I want to thank everyone who took the time to read through the catechism and to offer suggestions, criticisms, and edits. The final form of the Baptist Larger Catechism can be found on this PDF link. The next goal for this project is to format it in e-book form and distribute it to those who would be interested in using it for their own growth. I will also add a page to this blog in the future for those who like to access the catechism online

Some Exhortations from J.C. Ryle

I have been reading “Holiness: Its Nature, Its Hindrances, Difficulties, and its Roots” by J.C. Ryle, and I’ve been greatly encouraged and convicted by it. For this blog, I wanted to quote portions of this book for your own edification.

Regarding lessons that we should learn from the life of Lot, Ryle writes the following:

And what shall we say of these people? They often puzzle godly friends and relations. They often cause great anxiety. They often give rise to great doubts and searchings of heart. But they may be classed under one sweeping description: they are all brethren and sisters of Lot. They linger.

These are they who get the notion into their minds that it is impossible for all believers to be so very holy and very spiritual! They allow that eminent holiness is a beautiful thing. They like to read about it in books and even to see it occasionally in others. But they do not think that all are meant to aim at so high a standard. At any rate, they seem to make up their minds it is beyond their reach. These are they who get into their heads false ideas of charity, as they call it. They are morbidly afraid of being illiberal and narrow–minded and are always flying into the opposite extreme. They would sincerely please everybody, and suit everybody, and be agreeable to everybody. But they forget they ought first to be sure that they please God.

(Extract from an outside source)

DFT results

| Formula | Case | Theory | Remark | Core-level Ru 3d5/2 binding energy (from the Fermi level, calibrated to one measured line) [eV] | Core-level Ru 3d5/2 binding-energy shift (relative to the substrate's own line) [eV] | Initial-state part of the Ru 3d5/2 shift (relative to the substrate's own line) [eV] | Final-state (screening) part of the Ru 3d5/2 shift (relative to the substrate's own line) [eV] |
|---|---|---|---|---|---|---|---|
| adsorbate-free Ru (0001) facet | surface Ru atom (bonded to 9 Ru, and to C and Ga of the adsorbate; 0.1 Å above the adsorbate-free surface's top heavy atom; one of 3 alike) beside intact adsorbed GaMe3, adsorption density 0.99 nm⁻² | r2SCAN ΔSCF on r2SCAN+rVV10 geometries | its lab check passed, but had no case like this; at best metastable, as a reacted form is lower | 279.71 | -0.29 | -0.24 | -0.05 |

These are they who dread sacrifices and shrink from self–denial. They never appear able to apply our Lord’s command to “take up the cross” and “cut off the right hand and pluck out the right eye” (Matt. 5:29, 30). They cannot deny that our Lord used these expressions, but they never find a place for them in their religion. They spend their lives in trying to make the gate more wide and the cross more light. But they never succeed.

These are they who are always trying to keep in with the world. They are ingenious in discovering reasons for not separating decidedly and in framing plausible excuses for attending questionable amusements and keeping up questionable friendships. One day you are told of their attending a Bible reading; the next day perhaps you hear of their going to a ball. One day they fast, or go to the Lord’s table and receive the sacrament; another day they go to the racecourse in the morning and the opera at night. One day they are almost in hysterics under the sermon of some sensational preacher; another day they are weeping over some novel. They are constantly laboring to persuade themselves that to mix a little with worldly people on their own ground does good. Yet in their case it is very clear they do no good, and only get harm.

These are they who cannot find it in their hearts to quarrel with their besetting sin, whether it be sloth, indolence, ill–temper, pride, selfishness, impatience or what it may. They allow it to remain a tolerably quiet and undisturbed tenant of their hearts. They say it is their health or their constitutions or their temperaments or their trials or their way. Their father or mother or grandmother was so before themselves, and they are sure they cannot help it. And when you meet after the absence of a year or so, you hear the same thing! But all, all, all may be summed up in one single sentence. They are the brethren and sisters of Lot. They linger.

Regarding a Christian’s relationship to the world, J.C. Ryle writes:

If you would ever be saved, you must make the choice that Moses made —you must choose God before the world. Mark well what I say. Do not overlook this, though all the rest be forgotten. I do not say that the statesman must throw up his office, and the rich man forsake his property. Let no one fancy that I mean this. But I say, if a man would be saved, whatever be his rank in life, he must be prepared for tribulation. He must make up his mind to choose much which seems evil, and to give up and refuse much which seems good.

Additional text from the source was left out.